Richard Geldreich's Blog: May 2023

Friday, May 5, 2023

LZ_XOR/LZ_ADD progress

I'm tired of all the endless LZ clones, so I'm trying something different.

I now have two prototype LZ_XOR/ADD lossless codecs. In this design a new fundamental instruction is added to the usual LZ virtual machine, either XOR or ADD. Currently the specific instruction added is decided at the file level. (From now on I'm just going to say XOR, but I really mean XOR or ADD.)

These new instructions are like the usual LZ matches, except XOR's are followed by a list of entropy coded byte values that are XOR'd to the string bytes matched in the sliding dictionary. On certain types of content these new ops are a win (to a big win), but I'm still benchmarking it.

The tradeoff is an expensive fuzzy search problem. Also, with this design you're on your own - because there's nobody to copy ideas from. The usual bag of parsing heuristic tricks that everybody copies from LZMA don't work anymore, or have to be modified.
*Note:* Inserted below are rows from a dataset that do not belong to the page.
- intermetallic Cu3In [Pmmn]: r²SCAN hyperbolic bandwidth 0.00 eV, interband ε2 averaged over 800–2500 nm 17
- strontium germanide (Sr3Ge5) [P-62m]: r²SCAN hyperbolic bandwidth 0.00 eV, interband ε2 averaged over 800–2500 nm 12
- calcium palladium silicide (CaPd3Si2) [P6/mmm]: r²SCAN hyperbolic bandwidth 0.00 eV, interband ε2 averaged over 800–2500 nm 29
- intermetallic BaNiZn4 [Immm]: r²SCAN hyperbolic bandwidth 0.00 eV, interband ε2 averaged over 800–2500 nm 42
Computed values

MoP2 [C2/m], under biaxial strain of +1.5% in the (001) plane | HISS | calculated VBM–CBM gap: 0.00 eV; vs experiment: unstrained MoP2 (orthorhombic Cmc21): band gap = 0 eV (metallic, no gap)
IrB [P6_3/mmc] | r2SCAN+SOC | electronic DOS in a window of about ±0.2 eV centered on the Fermi energy: 0.143 states/eV per atom
ordered ReAs1.5P2.5 [P1] | HISS | average volume per atom: 16.8 Å^3/atom
SnMg3SrN4 [Cm], under biaxial strain of +1.5% in the (001) plane | optB86b-vdW | calculated E_g (direct): 1.101 eV
VSbO5 [P4/nmm] | BEEF-vdW (remark: without LO-TO splitting) | top zone-centre optical mode: 1021 cm⁻¹
AuAg3Se2 [R32], ε_[11-20] = +1%, uniaxial | PBEsol | average volume per atom: 21.3 Å^3/atom; vs experiment: unstrained AuAg3Se2 (I4132): volume = 20.52 Å³/atom (diffraction)
EuLaPo2 [P4/mmm] | HSEsol | calculated VBM–CBM gap: 0.00 eV
Ru3CoMo4W2 [Amm2] | r2SCAN+rVV10 | average volume per atom: 14.8 Å^3/atom
AlGaNAs [P222_1], under biaxial strain of -1% in the (010) plane | PBEsol | electrical resistivity at 300 K: 58.9 uOhm cm
CdZn2PBr3 [Pm] | r²SCAN | ε(0): 8.4
YAcNa2Te2S2 [P2/m] | MS0 | formation energy per atom: -1.65 eV atom⁻¹
Sc3Sb2Te [P-3m1] | r2SCAN+SOC | average volume per atom: 25.5 Å^3/atom
Cu2BaO2 [I4_1/amd] | PBEsol | calculated E_g (direct): 1.233 eV
LuLaO3 [P6_3/mmc] | SevenNet-0+D3(BJ) (machine-learned potential) | elastic stiffness c44: 61.45 GPa | ν_H: 0.324 | polycrystalline longitudinal sound velocity: 5.340 km/s | aggregate shear-wave velocity V_S: 2.728 km/s | θ_D^el: 361.1 K
AgHg2GaSeS3 [Cm] | r²SCAN | average volume per atom: 24.5 Å^3/atom
Sn2ZnMgAs4 [I-4], under biaxial strain of -1% in the (100) plane | r²SCAN | strain energy per atom: 1.334 meV atom⁻¹ | mean in-plane stress (negative in compression): -0.817 GPa
Ga2AuZr [P4/mmm] | LDA | average volume per atom: 16.7 Å^3/atom
B1 LiF, under biaxial strain of +1.6% in the (110) plane | r²SCAN | calculated VBM–CBM gap: 10.32 eV; vs experiment: unstrained LiF (NaCl structure, Fm-3m): band gap = 13.6 eV
ZnNb [P2_1/m] | r²SCAN | electronic DOS in a window of about ±0.2 eV centered on the Fermi energy: 0.605 states/eV per atom | direction-averaged ω_p: 4.010 eV | ρ_0λ averaged over transport directions: 13.97 10⁻¹⁶ Ω m²
RbSnSe2F [P21/m] | PBE0 | calculated VBM–CBM gap: 2.52 eV
NiAgSb2 [P-3m1] | AM05 | average volume per atom: 19.9 Å^3/atom
Bi2Ca2Ba3O2 [P-4m2] | WC | calculated E_g (direct): 0.304 eV
ordered Al0.5In0.5N [P-4m2], ε_[100] = +2%, uniaxial | r2SCAN+D3(BJ) | minimum optical phonon frequency ω_min at the Γ point (imaginary modes negative): 212.6 cm⁻¹ | mean clamped-ion dielectric constant: 5.659 | directionally averaged long-wavelength refractive index: 2.379
CsLiSe [P4/nmm] | HSE06@PBE | calculated E_g (direct): 3.354 eV
Ta3HfP2 [I4mm] | r²SCAN | mass per unit volume: 13.24 g/cc | mean distance to the closest neighbouring atom: 2.605 angstrom | a-axis length: 3.774 angstrom | c-axis lattice parameter: 13.79 angstrom | average first-shell bond length around the Ta site: 2.677 angstrom
AuAgS2 [C2/m], under uniaxial strain of +2% in the [100] direction, other dimensions fixed | HSE06+D3(BJ) | minimum optical phonon frequency ω_min at the Γ point (imaginary modes negative): 37.62 cm⁻¹
Ga2ZnPdLa [F222] | LDA | electronic DOS in a window of about ±0.4 eV centered on the Fermi energy: 0.638 states/eV per atom
Ga2Ti3 [R-3m] | PBEsol | aggregate shear-wave velocity V_S: 2.885 km/s | θ_D^el: 385.2 K
ordered Hf0.25Zr0.75O2 [I-42m] | HSE06 | calculated E_g (direct): 5.882 eV
AlCuNi2 [P4/mmm] | LDA (remark: doubtful) | average Fermi velocity: 4.399 10⁵ m/s
4H-SiC [P6_3mc], under biaxial strain of -1% in the (11-20) plane | PBEsol | average volume per atom: 10.2 Å^3/atom; vs experiment: unstrained SiC (R3m): volume = 10.36 Å³/atom (diffraction)
CdLa2SiO6 [R-3] | r²SCAN | ε(0): 25.6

One prototype is byte oriented and is somewhat fast to decompress (>1 GiB/sec.), the other is like LZMA and uses a bitwise range coder. Fuzzy matching is difficult but I've made a lot of headway. It's no longer a terrifying search problem, now it's just scary.

The ratio of XOR's vs. literals or COPY ops highly depends on the source data. On plain text XOR's are weak and not worth the trouble. They're extremely strong on audio and image data, and they excel on binary or structured content.

With the LZMA-like codec LZ_XOR instructions using mostly 0 delta bytes can become so cheap to code they can be preferred over COPY's, which is at first surprising to see. It can be cheaper to extend an LZ_XOR with some more delta bytes vs. truncating one and starting a COPY instruction. On some repetitive log files nearly all emitted instructions are long XOR's.

COPY ops must stop on the first mismatch, while XOR ops can match right through minor mismatches and still have net gain. Adding XOR ops can drastically reduce the # of overall instructions the VM ("decompressor") has to process, and also gives the parser an expanded amount of freedom to trade off reduced instructions vs. ratio. It's not all about ratio, it's about decompression speed.

Overall this appears to be a net win, assuming you can optimize the parsing. GPU parsing is probably required to pull this off, which I'm steadily moving towards.

The other improvement that shows net gain on many files is to emit an optional "history distance delta offset" value. This allows the encoder to specify a [-128,127] offset relative to one of the "REP" match history distances. The offset is entropy coded.